The stakes are high for both investors and trustees, as under the TIA, trustees would be held to uniform, nationwide standards, and wouldn’t be able to use clauses they have written into pooling and servicing agreements to protect themselves from negligence claims, an industry attorney said.
Broadly, a ruling that a trustee is subject to the TIA could potentially mean a greater chance of recovery for RMBS investors, if they are able to show the trustee failed in its duties under the act.
Recently, attorneys from Morgan, Lewis & Bockius for defendant U.S. Bank argued in a 3 August court filing that plaintiff Oklahoma Police Pension and Retirement System can’t retroactively apply the TIA to nine of the 14 RMBS at stake in the case — those that issue certificates, as opposed to the remaining five that issue debt under a Delaware law — as per “30 years of SEC guidance.”
In the Oklahoma Police Pension case, trustee U.S. Bank “breached its critical contractual duty to enforce the representations and warranties” and failed to force the seller to “repurchase, substitute or cure mortgage loans that have deficiencies in their documentation” in a timely manner, causing significant losses to the trusts, alleged Scott+Scott attorneys in a 13 July court filing.
They likened the current situation to the period after the Great Depression when the TIA was enacted to outlaw trustee misconduct.
In April, Judge William Pauley said that trustee Bank of New York was subject to the TIA. The case was brought by the Retirement Board of the Policemen’s Annuity and Benefit Fund of the City of Chicago.
The TIA is also a point of contention in a case brought this year by the same plaintiffs against Bank of America.
All three TIA cases are playing out in the United States District Court for the Southern District of New York in front of three different judges and are being argued for the plaintiffs by attorneys from Scott+Scott.
Debt or equity
A defining issue in the TIA cases is whether RMBS are considered equity or debt; the TIA only applies to debt.
Attorneys don’t generally dispute that RMBS structured as notes under Delaware law are subject to the TIA. However, most RMBS are certificates, according to a second industry attorney. The disagreement arises when deciding whether RMBS certificates are considered debt or equity.
Those who say RMBS certificates are equity point out that investors are buying ownership shares in the loan pools — a classic equity structure, the second attorney said.
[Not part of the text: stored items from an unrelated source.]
Calculated properties

r2SCAN's bands fitted to HSE06's (with spin-orbit coupling) gives Ag2CdSnS4 (space group Pmn21) (temperature: 600, bands: hse06, doping: 19) a HSE06+SOC band gap of the bands used (negative for band overlap) of 1.41 eV.
r2SCAN predicts that orthorhombic Zr₃ZnO (space group Imma) has a crystal density of 6.88 g/cm^3, a cohesive energy of the solid of 5.50 eV atom⁻¹ and an electronic density of states at the Fermi level N(EF) of 0.867 per eV per atom.
HSEsol, of the electrons alone, at long wavelengths predicts that AgIn3Sb2Te2 (space group P-4m2) has a refractive index anisotropy (Δn) of 0.064 and a refraction index of 3.371.
HSE06 predicts that cubic La₂Pt₂O₇ (space group Fd3̄m) has a calculated smallest direct gap of 2.95 eV, a crystal density of 8.98 g/cm^3 and an energy relative to competing phases of -39 meV atom⁻¹.
r2SCAN gives orthorhombic BaCu₃Ga₂ (space group Cmcm) a crystal density of 7.04 g/cm^3, an energy relative to competing phases of 41 meV atom⁻¹, a cohesive energy of the solid of 3.48 eV atom⁻¹ and an electronic density of states at the Fermi level N(EF) of 0.44 per eV per atom.
r2SCANh predicts that monoclinic ordered Rb₀.₈Na₀.₂TaO₃ (space group Pm) has a net spin moment of 0.00 μB/atom.
r2SCAN+rVV10 gives tetragonal LiSrN (1 0 0) (space group P4₂/mmc) a surface energy of 0.95 J/m2.
r2SCAN+U gives monoclinic Mg₄VO₅ (space group C2/m) (temperature: 300) (remark: without scattering by spins) an average lattice thermal conductivity of the isotopically pure crystal at 300 K (BTE, r2SCAN+U) of 30.30 W/mK, a κL along a at 300 K (BTE, r2SCAN+U) of 27.56 W/mK and a κL along c at 300 K (r2SCAN+U, phonon BTE) of 25.73 W/mK.
HSE06 predicts that rhombohedral CaHgO₂ (space group R3̄m) has an a-axis lattice thermal conductivity at 300 K (BTE, HSE06) of 11.67 W/mK, a HSE06 phonon thermal conductivity in the b direction at 300 K from Boltzmann transport theory of 11.67 W/mK, a c-axis lattice thermal conductivity at 300 K from the Boltzmann transport equation with HSE06 of 18.49 W/mK, a HSE06 BTE mean free path Λ50 at 50% thermal conductivity accumulation at 300 K of 49.9 nm, a mean phonon thermal conductivity κph at 300 K for isotopically pure material (Boltzmann transport, HSE06) of 14.13 W/mK and a τ_4ph⁻¹/τ_tot⁻¹ for heat-carrying phonons at T = 300 K (HSE06, Boltzmann equation) of 5.6 %.
r2SCAN, with independent particles predicts that cubic CaHfNi₂ (space group Fm3̄m) has an optical constant k of the film at 365 nm of 2.33 and a film refractive index at 365 nm of 2.32.
Boltzmann equation in r2SCAN gives monoclinic Ba₅Ga₆O₁₄ (space group P2₁/c) (temperature: 300) an orientation-averaged phonon thermal conductivity at 300 K from r²SCAN Boltzmann transport calculations of 1.40 W/mK, a r2SCAN phonon thermal conductivity κph in the direction of poorest heat conduction at 300 K of 1.11 W/mK, a lattice thermal conductivity anisotropy κ_max/κ_min at 300 K (r2SCAN) of 1.44, a mean fractional phonon linewidth ⟨Γ/ω⟩ at T = 300 K from r²SCAN of 2.7 % and a fraction of the phonon thermal conductivity carried by interband tunneling at 300 K (r2SCAN BTE) of 31.42 %.
r2SCAN gives orthorhombic Ba₂Sc₂O₅ (space group Pbam) a crystal density of 5.24 g/cm^3, an energy relative to competing phases of 18 meV atom⁻¹ and a cohesive energy of the solid of 6.34 eV atom⁻¹.
r2SCAN+rVV10 gives monoclinic Zr₂Se₃ (1 0 1̄) (space group C2/m) a surface energy of 0.65 J/m2.
r2SCAN, from the optical spectrum predicts that ErCu4Cd (space group F-43m) has a ħω_p (Drude) of 4.80 eV.
r2SCAN gives ScAl3N4 (space group Cm) an energy separation to the next conduction band at the CBM of 0.77 eV, a smallest energy separation to the next band among states near the valence band maximum of 0.08 eV, a smallest principal effective mass of holes of 1.88 m_0, a mh* along the heaviest direction of 23.42 m_0, a depth of the highest opposite-spin valence state below the valence band maximum of 0.00 eV and a VB1–VB2 splitting at the VBM of 0.29 eV.
r2SCAN predicts that cubic HfNb₃C₄ (space group Pm3̄m) has a crystal density of 9.09 g/cm^3, an energy relative to competing phases of 13 meV atom⁻¹, a cohesive energy of the solid of 7.76 eV atom⁻¹ and an electronic density of states at the Fermi level N(EF) of 0.31 per eV per atom.
r2SCAN gives orthorhombic NbRu₅ (space group Cmmm) a crystal density of 11.60 g/cm^3, an energy relative to competing phases of 76 meV atom⁻¹, a cohesive energy of the solid of 6.37 eV atom⁻¹ and an electronic density of states at the Fermi level N(EF) of 0.96 per eV per atom.
r2SCAN gives tetragonal NiRh₂Zn₃ (space group P4/mmm) a net spin moment of 0.00 μB/atom.
strained cells' stresses (r2SCAN+rVV10) predicts that Y3GaS6 (space group Cmc21) has an input longitudinal modulus for the AMSET calculation of 117 GPa.
r2SCAN predicts that tetragonal CaSc₄Rh₅ (0 0 1) (space group P4/mmm) has a surface energy of 1.15 J/m2.
the Bethe-Salpeter equation (on r2SCAN's bands) gives alpha-SrSiO3 (space group C2/c) (gap: HSE06) an Eb^BSE (lowest singlet exciton) of 0.892 eV, an energy of the first bright exciton relative to the lowest singlet exciton of 21 meV, an energy of the first non-dark singlet exciton relative to the lowest singlet of 21 meV, a total oscillator strength of the lowest bright exciton of 0.26 per nm³ and an oscillator strength of the first bright exciton along its strongest polarization direction of 0.8 per nm³.
r2SCAN gives tetragonal ordered MgSn₀.₅Ge₀.₅P₂ (space group I4̄) a BTE-calculated LTC along the a axis at 300 K using r2SCAN of 17.55 W/mK, a lattice thermal conductivity along the b axis at 300 K (BTE, r2SCAN) of 17.55 W/mK, a κL,c(300 K) from DFT (r2SCAN) + phonon BTE of 19.20 W/mK, a phonon mean free path at 50% cumulative lattice thermal conductivity at 300 K (BTE, r2SCAN) of 210.3 nm, a r2SCAN-BTE orientationally averaged lattice thermal conductivity at 300 K in the isotopically pure limit of 19.13 W/mK and a Γ_4ph/Γ_total of heat-carrying phonons at 300 K (r2SCAN, BTE) of 6.0 %.
r2SCAN predicts that orthorhombic CsPtTl₄ (space group Pmma) has an atomic volume of 32.0 Å^3/atom.
r2SCAN+rVV10 gives monoclinic BaCu₂Sn₂ (space group C2/m) a heat of formation of -0.40 eV atom⁻¹.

The certificates are pass-throughs, which are generally governed by PSAs under New York common law, as opposed to RMBS, which are notes issued by a trust under Delaware law.
Their opponents argue that RMBS certificates and notes function in the same way. Both RMBS notes and certificates have regular principal and interest payments and a maturity date, like debt, the first attorney said.
The American Bankers Association wrote a letter to Judge Pauley saying its members — who are parties to thousands of PSAs dealing with trillions of dollars of RMBS — believed they were selling or buying TIA-exempt certificates based on counsel opinions.
The ABA and the trustees also point out that the SEC has traditionally considered MBS certificates to be exempt from the TIA. The SEC provides this guidance on its website and cites the law’s section saying it exempts “any certificate of interest or participation in two or more securities having substantially different rights and privileges, or a temporary certificate for any such certificate.”
However, the SEC amended its website on 3 May — shortly after the Pauley ruling — saying that its staff is reconsidering its position.
In the Oklahoma case, the decision hinges on whether Judge John G. Koeltl is willing to agree with his Southern District of New York colleague Judge Pauley, said a third industry attorney.
The issue may wind up in front of the Second Circuit Court of Appeals for a resolution, as it is the appeals court in all three of these cases. Defendants BNY in the Chicago case have already asked Pauley to reconsider his decision or grant leave to bring the question to the appeals court. Pauley has yet to rule on this motion.